The future of space exploration will be shaped not only by where we go, but by what we can use when we get there. The Moon, long a symbol of ambition, is fast becoming a cornerstone of sustainable space operations. With the Artemis program on the horizon and robotic missions scouting polar terrain, in-situ resource utilization (ISRU) has moved from concept to near-term capability. As a planetary scientist specializing in the Moon’s internal evolution and crustal composition, I’ve focused on the foundational question: Where are the Moon’s most valuable materials—and how can we access them?
What Makes the Moon Worth Mining?
Unlike asteroids or Mars, the Moon’s surface offers a uniquely preserved geological record. That record—etched by impacts, volcanic flows, and ancient differentiation—tells us where crucial resources are likely to be found. These include water ice in permanently shadowed regions, solar wind–implanted volatiles, and metals like iron and titanium locked in minerals such as ilmenite. These aren’t just scientific curiosities; they’re essential inputs for life support, construction, energy, and propulsion in a lunar economy.
The KREEP Code: Thorium as a Resource Proxy
One particularly important signature is KREEP—a geochemical residue of the lunar magma ocean, enriched in potassium, rare earth elements, phosphorus, thorium and other incompatible elements. In a recent study (Levin, Evans et al., 2025), we implemented a novel 3D convolution to improve the resolution of existing datasets and determined how much of a deep reservoir of thorium-rich KREEP was scattered across the lunar nearside by the Imbrium impact event. These enriched terrains offer both a glimpse into the Moon’s thermal evolution and potential access to heat-producing and strategically useful materials.
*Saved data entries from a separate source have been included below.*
tetragonal TaSiP (space group P4/nmm), (100) facet, 5.1 Å slab; r2SCAN+SOC; density of electronic states g(E) within roughly 0.2 eV on either side of the Fermi level: 0.738 states/eV per atom
monoclinic TiAl<sub>6</sub> (space group C2/m), (100) facet, 9.5 Å slab; HSE06; density of electronic states g(E) within roughly 0.2 eV on either side of the Fermi level: 0.428 states/eV per atom
Zr2BTe (space group P63/mmc), (11-20) surface, 5.4 Å film; HSE06; density of electronic states g(E) within roughly 0.2 eV on either side of the Fermi level: 0.323 states/eV per atom
tetragonal TiWN (space group I4<sub>1</sub>md), (110) facet, 7.4 Å slab; r2SCAN+SOC; density of electronic states g(E) within roughly 0.2 eV on either side of the Fermi level: 0.705 states/eV per atom
monoclinic K<sub>2</sub>N<sub>2</sub>Cl (space group C2/m); OFR2; density of electronic states g(E) within roughly 0.2 eV on either side of the Fermi level: 0.540 states/eV per atom
tetragonal RhNi<sub>4</sub>Cu<sub>4</sub> (space group I4/mmm); r2SCAN; density of electronic states g(E) within roughly 0.2 eV on either side of the Fermi level: 1.041 states/eV per atom; spin polarization ratio near the Fermi energy: -58.17 %; maximum local spin moment: 0.636 μB
tetragonal V<sub>5</sub>MnFe<sub>4</sub> (space group P4/mmm); WC; density of electronic states g(E) within roughly 0.2 eV on either side of the Fermi level: 1.195 states/eV per atom; spin polarization ratio near the Fermi energy: 57.04 %; maximum local spin moment: 0.906 μB
tetragonal ThAsS (space group P4/nmm), (101) facet, 7.2 Å slab; r2SCAN+D4; density of electronic states g(E) within roughly 0.2 eV on either side of the Fermi level: 0.426 states/eV per atom
tetragonal MgLaSn (space group I4/mmm), (100) facet, 6.8 Å slab; SOGGA (remark: doubtful); density of electronic states g(E) within roughly 0.2 eV on either side of the Fermi level: 0.965 states/eV per atom
rhombohedral Ag<sub>2</sub>CrBr<sub>6</sub> (space group R-3), free-standing 2D crystal, 2 monolayers; optB88-vdW; density of electronic states g(E) within roughly 0.2 eV on either side of the Fermi level: 1.042 states/eV per atom; spin polarization ratio near the Fermi energy: 21.02 %; maximum local spin moment: 2.871 μB
Cu2HfP2 (space group P-3m1), (10-11) surface, 8.6 Å film; LDA; density of electronic states g(E) within roughly 0.2 eV on either side of the Fermi level: 0.434 states/eV per atom
rhombohedral MgLaPd<sub>4</sub>In<sub>2</sub> (space group R-3m), (11-20) facet, 11.3 Å slab; r2SCAN; density of electronic states g(E) within roughly 0.2 eV on either side of the Fermi level: 0.489 states/eV per atom
CoAgAl2 (space group Fm-3m), (110) surface, 4.2 Å film; TASK; density of electronic states g(E) within roughly 0.2 eV on either side of the Fermi level: 0.668 states/eV per atom
NbPtGe (space group Pnma), (001) surface, 3.7 Å film; PBEsol; density of electronic states g(E) within roughly 0.2 eV on either side of the Fermi level: 0.840 states/eV per atom
orthorhombic V<sub>4</sub>Pd (space group Fmmm), (010) facet, 4.2 Å slab; r2SCAN+D3(BJ)-ATM; density of electronic states g(E) within roughly 0.2 eV on either side of the Fermi level: 1.089 states/eV per atom
tetragonal TaNb<sub>2</sub> (space group I4/mmm), (001) facet, 4.9 Å slab; MS-PBEl; density of electronic states g(E) within roughly 0.2 eV on either side of the Fermi level: 0.926 states/eV per atom
PdGa3 (space group Cmcm), (100) surface, 5.1 Å film; r2SCAN (remark: doubtful); density of electronic states g(E) within roughly 0.2 eV on either side of the Fermi level: 0.390 states/eV per atom
hexagonal SrCu<sub>2</sub>Sn (space group P6<sub>3</sub>/mmc), (11-20) facet, 8.8 Å slab; r2SCAN; density of electronic states g(E) within roughly 0.2 eV on either side of the Fermi level: 0.418 states/eV per atom
monoclinic SrAu<sub>2</sub>Sn<sub>2</sub> (space group P2<sub>1</sub>/m), (100) facet, 9.5 Å slab; MS1 (remark: doubtful); density of electronic states g(E) within roughly 0.2 eV on either side of the Fermi level: 0.510 states/eV per atom
tetragonal MgZrSb (space group P4/nmm); SOGGA; density of electronic states g(E) within roughly 0.2 eV on either side of the Fermi level: 0.278 states/eV per atom; arithmetic mean of the Voigt and Reuss shear moduli: 39.67 GPa; Young's modulus (Voigt–Reuss–Hill average): 101.6 GPa; elastic constant C<sub>11</sub>: 115.3 GPa; elastic constant C<sub>12</sub>: 63.50 GPa; elastic constant C<sub>13</sub>: 43.22 GPa
CrIr (space group P4/mmm); r2SCAN (remark: doubtful: the cells may be in different spin or electronic states, so their differences needn't come from the stated change); density of electronic states g(E) within roughly 0.2 eV on either side of the Fermi level: 0.818 states/eV per atom
rhombohedral YRhAl<sub>4</sub>Ge<sub>2</sub> (space group R-3m), (11-20) facet, 8.2 Å slab; PBEsol; density of electronic states g(E) within roughly 0.2 eV on either side of the Fermi level: 0.376 states/eV per atom
rhombohedral PtAg<sub>2</sub>Cu<sub>4</sub> (space group R3m), (11-20) facet, 5.4 Å slab; HISS; density of electronic states g(E) within roughly 0.2 eV on either side of the Fermi level: 0.260 states/eV per atom
tetragonal Mn<sub>2</sub>FeNi (space group I-4m2), (100) facet, 7.0 Å slab; PBEsol (remark: doubtful); density of electronic states g(E) within roughly 0.2 eV on either side of the Fermi level: 1.348 states/eV per atom; spin polarization ratio near the Fermi energy: -16.09 %; maximum local spin moment: 3.199 μB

Crystal, Space group, System, Theory, Remark, Result, experimental value
fcc Ca, -, -, PBE, -, unit cell dimension a 5.527 angstrom; ρ_calc 1.577 g/cm3; avg. NN distance rNN 3.908 angstrom; shortest Ca–X distance (X in the first shell) 3.908 angstrom; longest Ca–X distance (X = first-shell neighbor) 3.908 angstrom, "a = 5.57 Å (α, fcc, electrolytic), density = 1.55 g/cm³ (fc cubic, 293 K)"
trigonal In₃P₂Sb, P3m1, -, MACE-MPA-0 (machine-learned potential), without LO-TO splitting, highest Γ-point phonon frequency 312 cm⁻¹, "In3P2Sb (alloy, F-43m): highest zone-centre phonon = 295 cm⁻¹ (film, room-temperature Raman scattering)"
trigonal NbTa₂Ti₃C₆, P3m1, +0.8% (0001) biaxial strain, PET-MAD-S 1.6 (machine-learned potential), -, E_strain 1.987 meV per atom; mean in-plane normal stress in the tension-positive convention 3.706 GPa, -
cubic Al₂CdSe₄, Fd3̄m, -, r2SCAN, -, Hill-averaged Poisson ratio 0.322; aggregate compressional wave velocity VP 4.707 km/s; transverse wave speed cT in a polycrystalline solid 2.412 km/s; θD^el 283.2 K, -
hexagonal SnO₂, P6₂22, -, PBEsol, -, theoretical Eg (direct) 1.864 eV, SnO2 (P42/mnm): band gap = 3.6 eV (n-type)
tetragonal SnCs₂GeCl₆, P4/mmm, -, PBEsol+D3(BJ), -, theoretical Eg (direct) 0.187 eV, -
monoclinic NiPtRu₆Si₄, Pm, -, PET-OMat-S (machine-learned potential), -, mean atomic volume 13 A^3/atom, -
O3-CrKS₂, -, -, r2SCAN, -, largest local spin magnetic moment μ_spin 3.097 μ_B, "ordered moment = 3.04 μB (for Cr, by neutron scattering)"
monoclinic In₂B₄N₃P₃, Cm, -, PBEsol, -, average distance from the In site to the atoms in its nearest-neighbour shell 2.169 angstrom, -
monoclinic TiHfY₂O₇, C2/m, "C2/m ordering, 100% unlike pairs", r2SCAN, -, theoretical energy band gap 4.7 eV, -
rhombohedral Cd₄S₂SeTe, R3m, +1% (0001) biaxial strain, PET-OMat-S (machine-learned potential), -, mean atomic volume 30 A^3/atom, -
Re2SSe3, P-6m2, on the lattice of W2SSe3, PBE+D3(BJ), -, density of electronic states g(E) within roughly 0.4 eV on either side of the Fermi level 0.829 states/eV per atom; largest local spin magnetic moment μ_spin 0.000 μ_B, -
monoclinic HfGeSi₄N₈, Pm, +1.5% strain applied along the [010] axis, HSE06@PBE, -, theoretical Eg (direct) 4.319 eV, -
Ca3VO4, Pm-3m, -, PBEsol, -, ΔEf -2.6 eV per atom, -
hcp Zr, -, -, PBEsol, -, mean atomic volume 22 A^3/atom, volume = 23.28 Å³/atom (diffraction)
cubic CaC₆, Pm3̄m, -, LDA, -, ΔEf 2.0 eV per atom, -
CsCl-type AlNi, -, same cell size and shape as IrAl, PBEsol, -, avg. NN distance rNN 2.589 angstrom; average Ni-site bond length (8 nearest neighbors) 2.589 angstrom, -
tetragonal SiO₂, I4̄m2, -0.75% (100) biaxial strain, PET-OMat-S+D3(BJ) (machine-learned potential), -, E_strain 0.920 meV per atom; mean in-plane normal stress in the tension-positive convention -0.909 GPa, -
HfZrO4, P-4m2, +1.5% shear strain between [001] and [110], PBEsol, -, avg. NN distance rNN 2.065 angstrom; shortest Zr–X distance (X in the first shell) 2.072 angstrom; longest Zr–X distance (X = first-shell neighbor) 2.073 angstrom, -
tetragonal SnCdSe₂, P4mm, -, rev-vdW-DF2, -, mean atomic volume 27 A^3/atom, -
orthorhombic PtPdS₂, Pmmm, "Pmmm ordering, 67% unlike pairs", PBE, -, ρ_calc 7.911 g/cm3; avg. NN distance rNN 2.335 angstrom, -
alpha-MoSi₂, I4/mmm, -, PET-MAD-S 1.6 (machine-learned potential), -, relative energy E_rel (reference: P6222 structure) -32.03 meV per atom, -
cubic Ni₂SiO₄, Fd3̄m, "(111)-plane biaxial strain: +2.4%, cell clamped out of plane", PBEsol, -, magnetization M 0.6 μ_B/atom, -
monoclinic ordered AlP₀.₅As₀.₅, Cm, +1.6% (001) biaxial strain, LDA, doubtful, effective mass of electrons 0.33 mₑ, -
orthorhombic SnNiMn₅Ge, Amm2, -1% strain applied along the [001] axis, PBE, -, longest Ni–X distance (X = first-shell neighbor) 2.782 angstrom; mean strain normal to the load axis 0.282 %, -
LaPb2TaO6, C2/m, +1.2% biaxial strain in the (001) plane, PBEsol, -, mean atomic volume 15 A^3/atom, -
hexagonal InZnKH₆, P6̄m2, -, r2SCAN, -, mean atomic volume 16 A^3/atom, -
tetragonal WCaO₄, I4₁/amd, -, PET-MAD-S 1.6 (machine-learned potential), -, G_Hill 30.33 GPa; aggregate Young's modulus Y (VRH) 80.74 GPa; elastic tensor component C11 153.6 GPa; elastic tensor component C12 34.71 GPa; elastic tensor component C13 46.64 GPa; elastic tensor component C33 154.7 GPa, "WCaO4 (I41/a): Young's modulus = 96 GPa; WCaO4 (tetragonal, I41/a): shear modulus = 37.41 GPa (293 K, Hill average of measured adiabatic single-crystal elastic constants)"
tetragonal GaAuTe₂, I4/mcm, -, PBE, -, density of electronic states g(E) within roughly 0.4 eV on either side of the Fermi level 0.527 states/eV per atom, -
tetragonal Mn₄CdP₄S, I4/mmm, -, PBEsol, -, theoretical energy band gap 0.0 eV, -
trigonal MgCd₂S₃, P3m1, +3.6% (0001) biaxial strain, WC, -, direction-averaged hole mass mh (harmonic mean) 0.408 mₑ, -
rhombohedral TaZrC₂, R3̄m, -1% strain applied along the [0001] axis, PBEsol, -, "density of electronic states g(E) within roughly 0.2 eV on either side of the Fermi level 0.280 states/eV per atom; ⟨vF⟩ 7.220 10⁵ m/s; E_strain 1.645 meV per atom; uniaxial stress (+ tensile, − compressive) -4.493 GPa", -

Paired with earlier work on the South Pole–Aitken (SPA) basin (Moriarty, Evans, et al., 2021), our research suggests that farside resources—while not absent—are less abundant and more deeply buried than their nearside counterparts. Understanding why that asymmetry (e.g., Jones, Evans, et al., 2025) exists is not just academic—it’s critical for prioritizing ISRU sites and optimizing mission architecture.
The Deep History of Lunar Metals: Ilmenite and the SPA Basin
Among the Moon’s most promising materials for in-situ construction and manufacturing is ilmenite (FeTiO₃)—a titanium- and iron-bearing mineral crucial for 3D printing, solar cell production, and oxygen extraction.
In a 2022 Science Advances study (Jones, Evans, et al., 2022), we demonstrated that the SPA impact likely triggered a global-scale redistribution of dense, ilmenite-rich magma ocean cumulates, concentrating them beneath the nearside crust. This process explains the enhanced titanium and thorium levels observed today in areas like the Procellarum KREEP Terrane.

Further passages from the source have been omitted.